Keep to one stretch of the data below, the lines from the one with "Within SOGGA, C₂NbSi₂Ti₃" up to and including the one with "Within MS-B86bl, Hg₄MgSe₂Te₃", and return that stretch exactly.

Stored data:
•••

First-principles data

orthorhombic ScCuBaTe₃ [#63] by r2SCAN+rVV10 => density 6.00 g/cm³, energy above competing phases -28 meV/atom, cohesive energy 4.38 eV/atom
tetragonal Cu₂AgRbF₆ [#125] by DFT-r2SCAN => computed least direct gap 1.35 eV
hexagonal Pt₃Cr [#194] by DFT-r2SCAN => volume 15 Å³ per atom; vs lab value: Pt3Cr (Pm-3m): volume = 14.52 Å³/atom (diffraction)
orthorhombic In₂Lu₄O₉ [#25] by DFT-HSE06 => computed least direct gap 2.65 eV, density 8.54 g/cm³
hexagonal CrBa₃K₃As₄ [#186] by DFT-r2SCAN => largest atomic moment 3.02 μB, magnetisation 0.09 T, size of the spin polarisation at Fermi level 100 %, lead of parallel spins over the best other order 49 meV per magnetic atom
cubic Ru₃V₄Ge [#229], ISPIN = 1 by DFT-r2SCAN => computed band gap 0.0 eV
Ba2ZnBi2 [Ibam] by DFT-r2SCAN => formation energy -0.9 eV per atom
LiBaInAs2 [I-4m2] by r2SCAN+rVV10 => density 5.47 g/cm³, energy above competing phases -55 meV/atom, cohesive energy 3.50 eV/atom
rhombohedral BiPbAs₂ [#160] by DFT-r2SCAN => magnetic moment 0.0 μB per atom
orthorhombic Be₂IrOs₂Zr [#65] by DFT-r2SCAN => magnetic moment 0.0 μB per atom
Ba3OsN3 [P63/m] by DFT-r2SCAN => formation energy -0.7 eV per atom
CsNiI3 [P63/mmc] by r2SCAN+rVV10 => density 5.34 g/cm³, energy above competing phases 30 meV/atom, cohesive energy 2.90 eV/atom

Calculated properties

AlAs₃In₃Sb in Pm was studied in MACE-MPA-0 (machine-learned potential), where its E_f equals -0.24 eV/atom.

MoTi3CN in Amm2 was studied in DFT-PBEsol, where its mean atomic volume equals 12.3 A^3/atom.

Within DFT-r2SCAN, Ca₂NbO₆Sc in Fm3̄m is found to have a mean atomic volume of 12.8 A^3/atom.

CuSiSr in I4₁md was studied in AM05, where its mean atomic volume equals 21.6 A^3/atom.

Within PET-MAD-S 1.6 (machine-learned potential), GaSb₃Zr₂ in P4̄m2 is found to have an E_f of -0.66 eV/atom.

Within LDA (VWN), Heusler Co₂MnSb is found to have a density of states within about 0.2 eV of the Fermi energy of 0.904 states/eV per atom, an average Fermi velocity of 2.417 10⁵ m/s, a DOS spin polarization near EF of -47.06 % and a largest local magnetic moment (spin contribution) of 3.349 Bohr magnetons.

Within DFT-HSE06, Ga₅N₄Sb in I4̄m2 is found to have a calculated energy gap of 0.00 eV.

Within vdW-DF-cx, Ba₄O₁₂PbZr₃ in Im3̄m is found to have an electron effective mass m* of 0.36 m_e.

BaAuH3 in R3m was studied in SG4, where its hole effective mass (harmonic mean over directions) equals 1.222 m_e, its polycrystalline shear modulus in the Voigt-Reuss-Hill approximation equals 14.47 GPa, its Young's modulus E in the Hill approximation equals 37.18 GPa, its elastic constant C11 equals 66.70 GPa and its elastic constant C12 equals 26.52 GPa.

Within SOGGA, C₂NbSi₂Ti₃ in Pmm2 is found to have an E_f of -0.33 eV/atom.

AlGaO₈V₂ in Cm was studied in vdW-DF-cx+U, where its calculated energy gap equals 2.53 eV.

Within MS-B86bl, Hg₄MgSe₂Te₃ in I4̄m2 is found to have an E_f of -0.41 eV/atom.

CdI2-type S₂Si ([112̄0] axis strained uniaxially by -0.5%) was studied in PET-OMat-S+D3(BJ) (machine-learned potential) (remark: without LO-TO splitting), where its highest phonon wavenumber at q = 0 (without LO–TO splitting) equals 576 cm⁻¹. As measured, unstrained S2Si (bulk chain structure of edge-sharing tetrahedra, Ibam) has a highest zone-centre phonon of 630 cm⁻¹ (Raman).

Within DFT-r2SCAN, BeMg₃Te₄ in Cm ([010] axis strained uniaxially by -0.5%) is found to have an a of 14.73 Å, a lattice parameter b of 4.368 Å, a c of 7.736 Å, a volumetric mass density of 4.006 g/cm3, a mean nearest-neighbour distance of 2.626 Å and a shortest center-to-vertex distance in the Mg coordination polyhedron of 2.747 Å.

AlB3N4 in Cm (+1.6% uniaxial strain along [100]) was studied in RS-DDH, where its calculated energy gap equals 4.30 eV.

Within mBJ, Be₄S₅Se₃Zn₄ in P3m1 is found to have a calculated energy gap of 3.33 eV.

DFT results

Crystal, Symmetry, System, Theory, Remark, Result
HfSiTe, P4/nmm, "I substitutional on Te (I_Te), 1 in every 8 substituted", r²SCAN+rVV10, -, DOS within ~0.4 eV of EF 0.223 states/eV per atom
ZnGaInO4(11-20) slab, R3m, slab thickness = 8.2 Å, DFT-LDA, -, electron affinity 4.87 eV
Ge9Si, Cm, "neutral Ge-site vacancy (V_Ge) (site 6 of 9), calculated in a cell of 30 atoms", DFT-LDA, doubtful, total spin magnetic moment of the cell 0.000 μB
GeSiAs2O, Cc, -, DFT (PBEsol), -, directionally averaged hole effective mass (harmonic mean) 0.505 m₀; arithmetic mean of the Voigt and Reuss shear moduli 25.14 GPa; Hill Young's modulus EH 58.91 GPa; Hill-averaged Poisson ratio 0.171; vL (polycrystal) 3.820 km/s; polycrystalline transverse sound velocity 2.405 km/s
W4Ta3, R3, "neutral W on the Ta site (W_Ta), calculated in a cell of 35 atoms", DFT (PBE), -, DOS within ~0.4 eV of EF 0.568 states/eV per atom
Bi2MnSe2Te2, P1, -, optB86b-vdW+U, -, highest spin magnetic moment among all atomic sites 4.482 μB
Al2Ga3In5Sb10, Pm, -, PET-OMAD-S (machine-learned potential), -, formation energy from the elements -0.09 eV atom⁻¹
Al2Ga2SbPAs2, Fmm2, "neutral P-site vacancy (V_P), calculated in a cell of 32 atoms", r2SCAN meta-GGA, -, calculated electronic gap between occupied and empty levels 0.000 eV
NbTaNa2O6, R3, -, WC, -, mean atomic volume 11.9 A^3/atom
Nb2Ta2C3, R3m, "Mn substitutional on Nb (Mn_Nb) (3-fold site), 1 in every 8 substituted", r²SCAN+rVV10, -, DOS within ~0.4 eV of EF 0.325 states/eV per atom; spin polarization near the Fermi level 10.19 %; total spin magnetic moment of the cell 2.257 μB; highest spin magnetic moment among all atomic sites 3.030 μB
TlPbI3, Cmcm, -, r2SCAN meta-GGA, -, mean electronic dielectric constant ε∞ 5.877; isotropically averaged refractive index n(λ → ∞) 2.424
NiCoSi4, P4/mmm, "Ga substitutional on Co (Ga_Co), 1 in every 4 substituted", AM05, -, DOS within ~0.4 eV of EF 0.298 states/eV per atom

•••

RESPONSE AREA —
Within SOGGA, C₂NbSi₂Ti₃ in Pmm2 is found to have an E_f of -0.33 eV/atom.

AlGaO₈V₂ in Cm was studied in vdW-DF-cx+U, where its calculated energy gap equals 2.53 eV.

Within MS-B86bl, Hg₄MgSe₂Te₃ in I4̄m2 is found to have an E_f of -0.41 eV/atom.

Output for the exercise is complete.